* THE PROBLEM
Please repeat only the stretch of records running from the first line through the line that contains "37.0 ×10⁻¹⁶ Ω m² \\".

[Stored data]
[Start of Attachment]

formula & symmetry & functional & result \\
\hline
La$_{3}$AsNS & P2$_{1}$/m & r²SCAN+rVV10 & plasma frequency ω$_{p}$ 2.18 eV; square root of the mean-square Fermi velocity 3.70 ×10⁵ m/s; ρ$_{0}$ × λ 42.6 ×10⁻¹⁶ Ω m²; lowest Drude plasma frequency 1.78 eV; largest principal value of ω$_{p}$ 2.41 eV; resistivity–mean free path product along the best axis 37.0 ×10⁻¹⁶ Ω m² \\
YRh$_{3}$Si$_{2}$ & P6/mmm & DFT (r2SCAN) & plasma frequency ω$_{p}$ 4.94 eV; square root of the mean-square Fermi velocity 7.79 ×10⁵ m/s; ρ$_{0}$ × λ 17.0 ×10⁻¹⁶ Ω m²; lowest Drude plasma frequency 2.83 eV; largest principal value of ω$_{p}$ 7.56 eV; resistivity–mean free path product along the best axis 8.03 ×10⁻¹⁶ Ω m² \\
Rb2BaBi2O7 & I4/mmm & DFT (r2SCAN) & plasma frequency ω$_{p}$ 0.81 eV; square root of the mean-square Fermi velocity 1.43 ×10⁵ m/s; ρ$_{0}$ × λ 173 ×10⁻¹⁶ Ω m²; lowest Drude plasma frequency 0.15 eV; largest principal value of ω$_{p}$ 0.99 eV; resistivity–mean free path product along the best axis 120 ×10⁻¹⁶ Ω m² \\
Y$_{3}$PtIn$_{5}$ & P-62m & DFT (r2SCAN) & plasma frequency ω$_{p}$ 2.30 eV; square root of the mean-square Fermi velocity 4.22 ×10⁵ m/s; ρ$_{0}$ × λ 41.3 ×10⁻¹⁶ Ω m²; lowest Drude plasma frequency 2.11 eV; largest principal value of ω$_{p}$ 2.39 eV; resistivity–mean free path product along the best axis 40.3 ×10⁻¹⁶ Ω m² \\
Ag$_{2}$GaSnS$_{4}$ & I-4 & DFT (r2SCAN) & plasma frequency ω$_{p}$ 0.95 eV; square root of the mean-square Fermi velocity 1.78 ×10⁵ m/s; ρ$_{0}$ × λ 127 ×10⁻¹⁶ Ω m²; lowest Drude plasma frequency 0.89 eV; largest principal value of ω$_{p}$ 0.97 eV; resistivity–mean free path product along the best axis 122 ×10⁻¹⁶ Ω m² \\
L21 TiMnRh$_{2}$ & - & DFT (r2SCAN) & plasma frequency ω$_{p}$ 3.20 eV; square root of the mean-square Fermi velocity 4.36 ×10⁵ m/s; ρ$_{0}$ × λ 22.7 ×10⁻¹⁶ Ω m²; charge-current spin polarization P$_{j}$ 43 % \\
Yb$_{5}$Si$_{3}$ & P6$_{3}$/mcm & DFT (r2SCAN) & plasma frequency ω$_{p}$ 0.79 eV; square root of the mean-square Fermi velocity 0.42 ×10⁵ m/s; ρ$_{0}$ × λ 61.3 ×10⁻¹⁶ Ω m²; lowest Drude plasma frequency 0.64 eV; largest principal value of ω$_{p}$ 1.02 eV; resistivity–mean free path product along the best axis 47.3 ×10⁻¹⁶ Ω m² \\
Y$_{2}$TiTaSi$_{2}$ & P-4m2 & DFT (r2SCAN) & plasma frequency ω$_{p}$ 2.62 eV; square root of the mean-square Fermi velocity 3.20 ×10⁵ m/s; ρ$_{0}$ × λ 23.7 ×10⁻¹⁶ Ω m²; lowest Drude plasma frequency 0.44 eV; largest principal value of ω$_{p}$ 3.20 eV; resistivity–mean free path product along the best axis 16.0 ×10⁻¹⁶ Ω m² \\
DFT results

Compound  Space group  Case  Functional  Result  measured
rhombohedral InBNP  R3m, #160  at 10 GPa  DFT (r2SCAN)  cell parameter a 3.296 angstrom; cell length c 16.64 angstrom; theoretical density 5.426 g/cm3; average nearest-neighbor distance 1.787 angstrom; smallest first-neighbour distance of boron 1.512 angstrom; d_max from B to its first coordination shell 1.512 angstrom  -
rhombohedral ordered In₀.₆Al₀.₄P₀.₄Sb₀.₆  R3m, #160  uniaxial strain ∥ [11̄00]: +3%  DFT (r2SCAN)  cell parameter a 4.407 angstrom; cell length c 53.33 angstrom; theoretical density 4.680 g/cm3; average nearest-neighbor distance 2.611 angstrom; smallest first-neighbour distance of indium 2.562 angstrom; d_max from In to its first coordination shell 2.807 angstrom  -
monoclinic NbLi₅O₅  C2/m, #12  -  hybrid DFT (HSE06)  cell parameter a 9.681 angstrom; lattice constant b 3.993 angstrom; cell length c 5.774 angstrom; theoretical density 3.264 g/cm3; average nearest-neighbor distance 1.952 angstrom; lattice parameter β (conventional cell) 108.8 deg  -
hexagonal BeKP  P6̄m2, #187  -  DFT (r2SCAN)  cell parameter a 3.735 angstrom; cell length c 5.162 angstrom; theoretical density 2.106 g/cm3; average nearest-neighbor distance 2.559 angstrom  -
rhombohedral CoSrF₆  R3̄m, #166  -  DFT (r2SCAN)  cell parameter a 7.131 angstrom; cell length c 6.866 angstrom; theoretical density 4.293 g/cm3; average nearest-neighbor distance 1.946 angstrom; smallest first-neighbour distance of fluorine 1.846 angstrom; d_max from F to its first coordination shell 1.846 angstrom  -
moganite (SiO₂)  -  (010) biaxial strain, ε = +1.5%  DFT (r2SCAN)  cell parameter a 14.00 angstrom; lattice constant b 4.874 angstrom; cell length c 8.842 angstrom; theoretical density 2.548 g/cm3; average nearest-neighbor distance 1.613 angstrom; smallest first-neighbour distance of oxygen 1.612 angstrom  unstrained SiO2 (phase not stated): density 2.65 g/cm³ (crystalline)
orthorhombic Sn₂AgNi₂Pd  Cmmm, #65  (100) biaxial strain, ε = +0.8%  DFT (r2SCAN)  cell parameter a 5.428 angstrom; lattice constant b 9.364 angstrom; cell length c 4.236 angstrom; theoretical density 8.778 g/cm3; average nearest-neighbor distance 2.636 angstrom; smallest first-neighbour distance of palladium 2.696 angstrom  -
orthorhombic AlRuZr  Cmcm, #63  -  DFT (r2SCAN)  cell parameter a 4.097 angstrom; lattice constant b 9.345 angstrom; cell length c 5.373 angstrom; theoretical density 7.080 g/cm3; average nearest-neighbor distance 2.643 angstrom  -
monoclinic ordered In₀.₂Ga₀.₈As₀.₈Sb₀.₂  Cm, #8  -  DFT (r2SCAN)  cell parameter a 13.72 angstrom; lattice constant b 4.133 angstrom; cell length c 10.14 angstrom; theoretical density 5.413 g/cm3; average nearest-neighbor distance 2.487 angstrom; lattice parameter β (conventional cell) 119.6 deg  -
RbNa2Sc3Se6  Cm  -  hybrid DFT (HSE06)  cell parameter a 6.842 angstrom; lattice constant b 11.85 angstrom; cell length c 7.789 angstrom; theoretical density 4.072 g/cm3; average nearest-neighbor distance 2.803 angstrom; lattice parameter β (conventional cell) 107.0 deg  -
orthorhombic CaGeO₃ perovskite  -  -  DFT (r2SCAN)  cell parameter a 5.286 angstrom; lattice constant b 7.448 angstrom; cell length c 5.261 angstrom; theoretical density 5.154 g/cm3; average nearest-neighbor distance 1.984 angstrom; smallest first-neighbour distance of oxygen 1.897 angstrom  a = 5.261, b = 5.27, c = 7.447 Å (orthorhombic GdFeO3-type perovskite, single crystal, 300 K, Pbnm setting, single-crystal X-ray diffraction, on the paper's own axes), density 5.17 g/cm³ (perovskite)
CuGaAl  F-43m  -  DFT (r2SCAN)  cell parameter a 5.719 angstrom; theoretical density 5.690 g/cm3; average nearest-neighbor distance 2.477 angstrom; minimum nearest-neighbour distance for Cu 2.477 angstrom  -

[End of Attachment]

* OUTPUT
formula & symmetry & functional & result \\
\hline
La$_{3}$AsNS & P2$_{1}$/m & r²SCAN+rVV10 & plasma frequency ω$_{p}$ 2.18 eV; square root of the mean-square Fermi velocity 3.70 ×10⁵ m/s; ρ$_{0}$ × λ 42.6 ×10⁻¹⁶ Ω m²; lowest Drude plasma frequency 1.78 eV; largest principal value of ω$_{p}$ 2.41 eV; resistivity–mean free path product along the best axis 37.0 ×10⁻¹⁶ Ω m² \\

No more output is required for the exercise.